QUOTED PASSAGE:
++++
*** Read my interview with Gun Shy and Con Air director Simon West ***
“Never mess with the llama… they are proud beasts!” sys a kidnapper of western tourists and would-be pirate in Chile, after a particularly obnoxious American CEO has tried to shoot one. It turns out llamas can projectile vomit at will, as well as kicking you in the head.
Gun Shy, from Con Air and The Mechanic director Simon West, was financed with crowdfunding, the first Hollywood movie to be paid for in this way – it’s a technique usually utilised by indie filmmakers. I’m not sure if any llama fans put up any of the $1.9 million budget, though they do come out looking good here, being cute, fluffy and kickass.
Antonio Banderas is Turk, a retired rock star, hugely rich thanks to his now-defunct band’s biggest hit, Teenage Ass Patrol. He’s Chilean, and speaks with an accent, though this doesn’t stop him constantly claiming he is a born and bred Londoner.
++++
ACTIVITY:
Use the Gun Shy review above to answer the following.
1. Who tries to shoot a llama?
2. How was the movie financed, and what was its budget?
3. Which character does Antonio Banderas play?

INFORMATION SUPPLIED:
++++
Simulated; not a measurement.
{"formula": "Ca2Al2Sn2O9", "space_group": "Pbcn", "property": "point defect", "of": {"defect": "Al vacancy"}, "method": {"name": "HSE06 supercell at one k-point, with the atoms held where r²SCAN left them after a search in PBEsol, and corrected for its size", "program": "VASP 6.6.1, with our DFT code for the band gap and the permittivities, and pydefect 0.10.1 for the correction"}, "notes": ["Charges from +3 to −3 were calculated, in a supercell of 120 atoms whose images lie 10.5 Å apart. There, at one mean-value k-point, away from Γ, VASP relaxed 61 defect structures with PBEsol, and then, with r²SCAN, the best at each charge that the defect held. A relaxation stops, often at its first step in the second functional, once it is predicted to gain under 4 meV more in the first or 8 meV in the second, and that gain is counted. One that runs out of steps may have up to 50 meV left. The size correction (after Kumagai and Oba) uses a static permittivity of 9.0 to 9.9 by axis.", "VASP then ran HSE06 on seven of the defect's structures and on the perfect cell, with the atoms held. Those are the states that were stable in r²SCAN or might become so, and the hybrid hasn't tested any other charge. The valence-band top is the perfect cell's highest level, moved by r²SCAN's step from its k-point to the true top, and the gap of 4.8 eV is HSE06's by our DFT code. These values leave out spin–orbit coupling, which hardly changes the ground state's gap.", "Only the nearest neighbours are listed, so longer bonds may be left out.", "The remaining notes are on the crystal's structure and ground state.", "The gap in r²SCAN is typically 20 to 30% too narrow, by our tests."], "caution": "Some of these results are doubtful; see the notes after them.", "values": {"host_band_gap_eV": 4.84, "stable_charges": [3, 2, 1, 0, -2, -3], "transition_levels": [{"charges": "+3/+2", "above_valence_band_eV": 1.19, "below_conduction_band_eV": 3.64}, {"charges": "+2/+1", "above_valence_band_eV": 1.2, "below_conduction_band_eV": 3.64}, {"charges": "+1/0", "above_valence_band_eV": 1.84, "below_conduction_band_eV": 2.99}, {"charges": "0/-2", "above_valence_band_eV": 2.8, "below_conduction_band_eV": 2.04}, {"charges": "-2/-3", "above_valence_band_eV": 3.14, "below_conduction_band_eV": 1.69}]}, "structure": {"cell": {"a": 8.995, "b": 5.5, "c": 14.914}, "sites": [["Ca", "8d", 0.0669, 0.1376, 0.1459], ["Al", "8d", 0.1568, 0.3093, 0.5286], ["Sn", "8d", 0.1554, 0.3661, 0.834], ["O", "4c", 0, 0.4732, 0.25], ["O", "8d", 0.0146, 0.2279, 0.9259], ["O", "8d", 0.1618, 0.3089, 0.4095], ["O", "8d", 0.1674, 0.0353, 0.7723], ["O", "8d", 0.2271, 0.4199, 0.0717]], "relaxed_in": "r²SCAN", "starting_structure": "a measured one from the Crystallography Open Database"}, "ground_state": {"method": "r²SCAN", "program": "our DFT code", "energy_above_hull_meV_per_atom": 0, "magnetic_order": "none"}, "notes_on_the_results": {"notes": ["As the Fermi level rises through the gap, the defect's charge goes from +3 to +2, then +1, then 0, then −2, then −3. (+3/+2) lies 1.19 eV above the valence-band top and 3.64 eV below the conduction-band bottom. (+2/+1) lies 1.20 eV above the valence-band top and 3.64 eV below the conduction-band bottom. (+1/0) lies 1.84 eV above the valence-band top and 2.99 eV below the conduction-band bottom. (0/−2) lies 2.80 eV above the valence-band top and 2.04 eV below the conduction-band bottom. It takes more than one electron at once (negative U), and there the charge −1 lies 0.38 eV higher. (−2/−3) lies 3.14 eV above the valence-band top and 1.69 eV below the conduction-band bottom.", "Counting from the valence-band top, the study from r²SCAN's energies, in the same gap, has (+3/+2) at 0.82 eV; (+2/+1) at 1.40 eV; (+1/0) at 1.78 eV; (0/−2) at 2.65 eV; (−2/−3) at 3.20 eV.", "At a charge of −3, its 4 nearest O (at first 1.74 to 1.78 Å away) move about 0.25 Å outwards. At a charge of −2, with one unpaired electron and 85% of the atoms' spin on one O, its 4 nearest O (at first 1.74 to 1.78 Å away) move about 0.15 Å outwards. At a charge of 0, with one unpaired electron and 97% of the atoms' spin on two O, one O atom nearby moves 1.2 Å, and then has 1 O at 1.34 Å. At a charge of +1, one O atom nearby moves 1.8 Å, into the empty site, and then has 2 O at 1.44 to 1.50 Å. At a charge of +2, with one unpaired electron and 79% of the atoms' spin on two O, one O atom nearby moves 1.8 Å, into the empty site, and then has 2 O at 1.40 to 1.48 Å.", "At a charge of 0, HSE06 leaves a force of 1.5 eV/Å, net of any in the perfect cell, on an atom, so that state might gain up to some tenths of an eV by relaxing.", "At a charge of +3 at least one starting structure didn't settle, or rearranged the whole cell, and is left out. At a charge of −1 or above, the vacancy's holes can bond the anions around it in many ways. So further starting structures brought those anions together, or moved one towards the empty site. The most promising new structures, if any, were also relaxed in r²SCAN, and count where it finds them clearly lower. A still lower one isn't ruled out.", "The charge +2 is stable by only 0.01 eV, which is within this method's error, so it may not be stable at all. In the study in r²SCAN, the last hole at a charge of +3 is bound hardly more deeply, if at all, than one that traps itself in the perfect crystal, which gains 0.80 eV with its self-interaction avoided. So it may belong or pass to the host, and that charge may not be stable. HSE06 often makes so wide a gap too narrow, by a few tenths of an eV or, in the widest, by over 2 eV, so levels may lie further from one edge or both than is given, and one just inside the true gap may be missed."], "on_the_method": {"known_error": "This sort of defect wasn't checked systematically, but donors' levels deeper than 0.1 eV were 0.3 eV from measured ones on average, and anion vacancies' 0.5 eV."}}, "run_times": {"this_property": ["Our DFT code, HSE06 single point with band energies (60 atoms, 8 k-points, bands at 1 k-point): 2.9 min on 32 vCPUs (Intel Xeon).", "Our DFT code, r²SCAN single point with band energies (60 atoms, 30 k-points, bands at 4 k-points): 17 s on 16 vCPUs (Intel Xeon).", "Our DFT code, r²SCAN DFPT Γ-point phonons, permittivity and Born charges with their ground state (60 atoms, 12 k-points, further k-points of its own for the field's response): 10 s on one H100 GPU.", "pydefect, finite-size charge corrections, 71 runs: 2 to 4 s each on 4 vCPUs, summing to 3.4 min.", "Its runs, timed or not, include those on the perfect crystal, and the semilocal search for the defect's structures."]}}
++++
WORKED SOLUTION:
1. An obnoxious American CEO.
2. It was financed with crowdfunding, and its budget was $1.9 million.
3. Turk, a retired Chilean rock star.